Only the lines below starting at the one that contains "Rb -14.674 0 -9.169" and ending at the one that contains "In -14.605 -4.282 -5.1" are to be reproduced, exactly and with both ends kept.

━━━━━━━━━━━━━━━━━━━━

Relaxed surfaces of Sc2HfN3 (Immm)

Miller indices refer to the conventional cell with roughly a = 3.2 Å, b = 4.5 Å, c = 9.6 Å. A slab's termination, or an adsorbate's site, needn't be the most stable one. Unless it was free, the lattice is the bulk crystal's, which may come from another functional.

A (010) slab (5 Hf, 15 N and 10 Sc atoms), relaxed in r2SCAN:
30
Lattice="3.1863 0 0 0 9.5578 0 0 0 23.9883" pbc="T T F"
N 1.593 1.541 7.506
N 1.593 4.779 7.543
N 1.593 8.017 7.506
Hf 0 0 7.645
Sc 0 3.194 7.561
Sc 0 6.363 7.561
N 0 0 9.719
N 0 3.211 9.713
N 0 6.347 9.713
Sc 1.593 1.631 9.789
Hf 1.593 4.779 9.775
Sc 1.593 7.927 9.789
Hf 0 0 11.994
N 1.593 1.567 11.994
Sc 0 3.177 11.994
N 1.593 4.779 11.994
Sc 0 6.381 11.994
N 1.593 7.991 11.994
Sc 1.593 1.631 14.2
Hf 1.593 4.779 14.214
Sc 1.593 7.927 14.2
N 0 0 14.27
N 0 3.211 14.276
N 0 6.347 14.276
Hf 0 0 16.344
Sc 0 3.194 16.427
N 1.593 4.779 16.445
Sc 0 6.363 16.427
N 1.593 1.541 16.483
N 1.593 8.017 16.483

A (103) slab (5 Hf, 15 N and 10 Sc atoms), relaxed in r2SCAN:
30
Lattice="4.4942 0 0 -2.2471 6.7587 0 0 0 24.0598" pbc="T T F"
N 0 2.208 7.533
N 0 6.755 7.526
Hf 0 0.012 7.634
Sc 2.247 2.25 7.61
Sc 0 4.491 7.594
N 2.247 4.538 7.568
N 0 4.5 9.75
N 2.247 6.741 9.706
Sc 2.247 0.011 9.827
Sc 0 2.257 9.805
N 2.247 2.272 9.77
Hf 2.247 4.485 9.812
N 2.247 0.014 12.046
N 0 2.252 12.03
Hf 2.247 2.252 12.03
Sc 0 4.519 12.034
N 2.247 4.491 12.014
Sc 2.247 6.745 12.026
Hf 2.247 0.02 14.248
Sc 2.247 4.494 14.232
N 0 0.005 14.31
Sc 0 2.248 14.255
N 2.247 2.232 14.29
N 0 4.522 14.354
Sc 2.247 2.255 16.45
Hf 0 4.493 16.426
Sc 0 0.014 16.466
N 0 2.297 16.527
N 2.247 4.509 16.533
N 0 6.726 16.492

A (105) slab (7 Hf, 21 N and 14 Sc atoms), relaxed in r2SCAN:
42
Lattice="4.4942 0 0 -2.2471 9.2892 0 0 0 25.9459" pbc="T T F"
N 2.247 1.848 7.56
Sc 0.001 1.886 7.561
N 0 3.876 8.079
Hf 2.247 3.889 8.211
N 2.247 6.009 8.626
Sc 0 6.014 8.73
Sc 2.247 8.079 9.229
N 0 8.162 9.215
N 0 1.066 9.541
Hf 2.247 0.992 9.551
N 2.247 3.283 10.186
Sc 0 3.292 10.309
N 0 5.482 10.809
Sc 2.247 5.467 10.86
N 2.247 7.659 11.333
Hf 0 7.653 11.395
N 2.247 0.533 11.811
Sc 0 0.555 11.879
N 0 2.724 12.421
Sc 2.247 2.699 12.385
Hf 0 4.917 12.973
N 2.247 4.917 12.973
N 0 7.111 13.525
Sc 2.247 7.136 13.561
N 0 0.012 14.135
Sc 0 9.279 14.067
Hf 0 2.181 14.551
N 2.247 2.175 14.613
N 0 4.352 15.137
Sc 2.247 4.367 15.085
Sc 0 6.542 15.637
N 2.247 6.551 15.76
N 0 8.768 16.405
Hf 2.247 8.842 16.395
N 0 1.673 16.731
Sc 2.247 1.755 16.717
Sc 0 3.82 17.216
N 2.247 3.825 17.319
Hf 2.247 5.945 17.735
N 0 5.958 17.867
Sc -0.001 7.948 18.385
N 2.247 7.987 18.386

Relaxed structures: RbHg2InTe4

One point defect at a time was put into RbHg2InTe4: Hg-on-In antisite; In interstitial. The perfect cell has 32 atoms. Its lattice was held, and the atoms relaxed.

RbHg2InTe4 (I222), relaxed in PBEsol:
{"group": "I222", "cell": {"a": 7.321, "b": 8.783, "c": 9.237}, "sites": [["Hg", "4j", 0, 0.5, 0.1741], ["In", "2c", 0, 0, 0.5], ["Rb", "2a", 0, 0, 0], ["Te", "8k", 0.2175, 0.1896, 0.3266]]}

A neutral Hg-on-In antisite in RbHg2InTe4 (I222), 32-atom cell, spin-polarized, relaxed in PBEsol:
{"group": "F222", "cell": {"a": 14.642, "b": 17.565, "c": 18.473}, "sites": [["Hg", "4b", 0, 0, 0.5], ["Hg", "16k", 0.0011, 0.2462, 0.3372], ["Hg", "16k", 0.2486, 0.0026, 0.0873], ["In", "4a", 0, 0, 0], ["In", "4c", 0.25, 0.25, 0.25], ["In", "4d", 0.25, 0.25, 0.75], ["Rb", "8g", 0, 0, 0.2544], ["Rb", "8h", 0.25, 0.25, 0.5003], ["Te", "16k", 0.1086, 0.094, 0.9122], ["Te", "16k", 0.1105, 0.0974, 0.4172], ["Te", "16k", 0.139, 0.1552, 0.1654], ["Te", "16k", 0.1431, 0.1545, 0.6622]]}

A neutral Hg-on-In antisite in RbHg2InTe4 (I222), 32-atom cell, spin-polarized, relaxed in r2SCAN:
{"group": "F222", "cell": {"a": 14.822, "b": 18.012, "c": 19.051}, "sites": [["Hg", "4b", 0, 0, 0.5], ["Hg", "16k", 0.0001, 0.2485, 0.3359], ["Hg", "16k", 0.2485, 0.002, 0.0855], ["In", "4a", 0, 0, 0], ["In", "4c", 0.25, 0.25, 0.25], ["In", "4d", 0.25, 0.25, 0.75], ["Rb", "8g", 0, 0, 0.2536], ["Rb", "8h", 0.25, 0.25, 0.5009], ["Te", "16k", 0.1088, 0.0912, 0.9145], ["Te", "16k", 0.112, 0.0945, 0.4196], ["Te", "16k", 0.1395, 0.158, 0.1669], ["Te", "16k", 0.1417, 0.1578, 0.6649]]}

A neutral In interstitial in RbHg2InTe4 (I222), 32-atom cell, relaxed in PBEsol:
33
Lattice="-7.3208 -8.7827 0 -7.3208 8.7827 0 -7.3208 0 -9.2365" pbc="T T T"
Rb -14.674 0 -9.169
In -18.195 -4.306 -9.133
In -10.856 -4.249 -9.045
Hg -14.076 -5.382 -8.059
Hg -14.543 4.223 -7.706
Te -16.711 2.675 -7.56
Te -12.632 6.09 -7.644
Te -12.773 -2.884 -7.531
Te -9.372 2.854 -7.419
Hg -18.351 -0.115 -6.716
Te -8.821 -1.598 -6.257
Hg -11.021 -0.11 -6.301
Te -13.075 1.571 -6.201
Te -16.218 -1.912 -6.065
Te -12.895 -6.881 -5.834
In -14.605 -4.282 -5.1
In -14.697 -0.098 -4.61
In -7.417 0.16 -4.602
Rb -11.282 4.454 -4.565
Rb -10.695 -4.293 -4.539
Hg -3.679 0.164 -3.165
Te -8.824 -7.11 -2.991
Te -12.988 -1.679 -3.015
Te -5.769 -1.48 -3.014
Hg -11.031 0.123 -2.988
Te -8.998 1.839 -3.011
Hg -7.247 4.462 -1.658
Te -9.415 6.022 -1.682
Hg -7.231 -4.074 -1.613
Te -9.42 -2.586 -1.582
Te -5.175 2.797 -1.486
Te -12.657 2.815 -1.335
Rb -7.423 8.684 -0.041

━━━━━━━━━━━━━━━━━━━━

### Response area
Rb -14.674 0 -9.169
In -18.195 -4.306 -9.133
In -10.856 -4.249 -9.045
Hg -14.076 -5.382 -8.059
Hg -14.543 4.223 -7.706
Te -16.711 2.675 -7.56
Te -12.632 6.09 -7.644
Te -12.773 -2.884 -7.531
Te -9.372 2.854 -7.419
Hg -18.351 -0.115 -6.716
Te -8.821 -1.598 -6.257
Hg -11.021 -0.11 -6.301
Te -13.075 1.571 -6.201
Te -16.218 -1.912 -6.065
Te -12.895 -6.881 -5.834
In -14.605 -4.282 -5.1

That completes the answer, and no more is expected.